The publisher, Massachusetts-based Candlewick Press, said “It’s Perfectly Normal” has been sold in 25 countries and translated into 21 languages.

Championed by Planned Parenthood, the book has come under fire from conservative groups such as Concerned Women for America and the anti-abortion American Life League. It was the American Library Association’s most challenged book in 2005, topping a list that included books by J.D. Salinger, Toni Morrison and Judy Blume.

Karkos, 64, said in an interview Tuesday that she first heard of the book from the American Life League, an anti-abortion group.
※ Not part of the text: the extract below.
Learned estimates of DFT results for real and hypothetical materials (not first-principles results):

Pd3Ag7 (C2/m) / ML-r2SCAN / Poisson ratio 0.363
AcNb3Ni9Mo6Se20 (P4/n) / ML-r2SCAN / Poisson ratio 0.274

She felt compelled to act after she checked out the book and found it to be “pornographic” and worse than she originally feared.
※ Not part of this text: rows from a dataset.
crystal	theory	remark	result
amorphous Sr₀.₅₂Al₀.₄₈O₀.₇N₀.₃₆	ML-r²SCAN	a learned potential made the glass	predicted band gap including tail states 2.17 eV
amorphous Se67Al33 oxide	ML-HSE06	a learned potential made the glass	predicted band gap including tail states 4.58 eV
amorphous Al51As34Y15 oxynitride with 29% N	ML-r²SCAN	a learned potential made the glass	predicted band gap including tail states 2.98 eV
amorphous Ta43Mg38Ga10Sc9 oxide	ML-HSE06	a learned potential made the glass	predicted band gap including tail states 4.94 eV
amorphous SiO₂–MgO (74 mol% SiO₂, 26 mol% MgO)	ML-HSE06	a learned potential made the glass	predicted band gap including tail states 5.58 eV
amorphous Ga₄Ge₅Sb₁₁Se₈₀ (at.%)	ML-r2SCAN+D3	a learned potential made the glass	predicted electronic band gap ignoring tail states 1.32 eV
amorphous Ta57Si25Al18 oxynitride with 20% N	ML-HSE06	a learned potential made the glass	predicted band gap including tail states 3.65 eV
amorphous As₄₂S₅₈ (at.%)	ML-HSE06	a learned potential made the glass	predicted electronic band gap ignoring tail states 2.66 eV
amorphous As73Y27 oxide	ML-r²SCAN	a learned potential made the glass	predicted band gap including tail states 3.56 eV
amorphous Si82Y14Sc4 oxynitride with 9% N	ML-HSE06	a learned potential made the glass	predicted band gap including tail states 5.08 eV
amorphous La₂O₃–SiO₂–MgO (32.5 mol% La₂O₃, 50.3 mol% SiO₂, 17.2 mol% MgO)	ML-r²SCAN	a learned potential made the glass	predicted band gap including tail states 4.43 eV
amorphous Si₂₄Te₅₀Se₂₆ (at.%)	ML-HSE06	a learned potential made the glass	predicted electronic band gap ignoring tail states 1.88 eV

“Hopefully, this will harness enough people to be sufficiently horrified and want to speak out, to say it’s gone too far,” Karkos said, adding that she was aware that drawing attention to the book might raise people’s interest in it.

Rosemary Waltos, director of the Auburn Public Library, said Karkos’ decision not to return the book was “an inappropriate act” that likely will prove fruitless.

“If somebody wants a copy, they can get one,” she said, noting that at least three dozen Maine libraries have copies available for interlibrary loan.

Both libraries have ordered replacements for the books Karkos took. Speers ordered two more copies because of an increase in requests for the book after the (Lewiston) Sun Journal published a letter from Karkos condemning the book.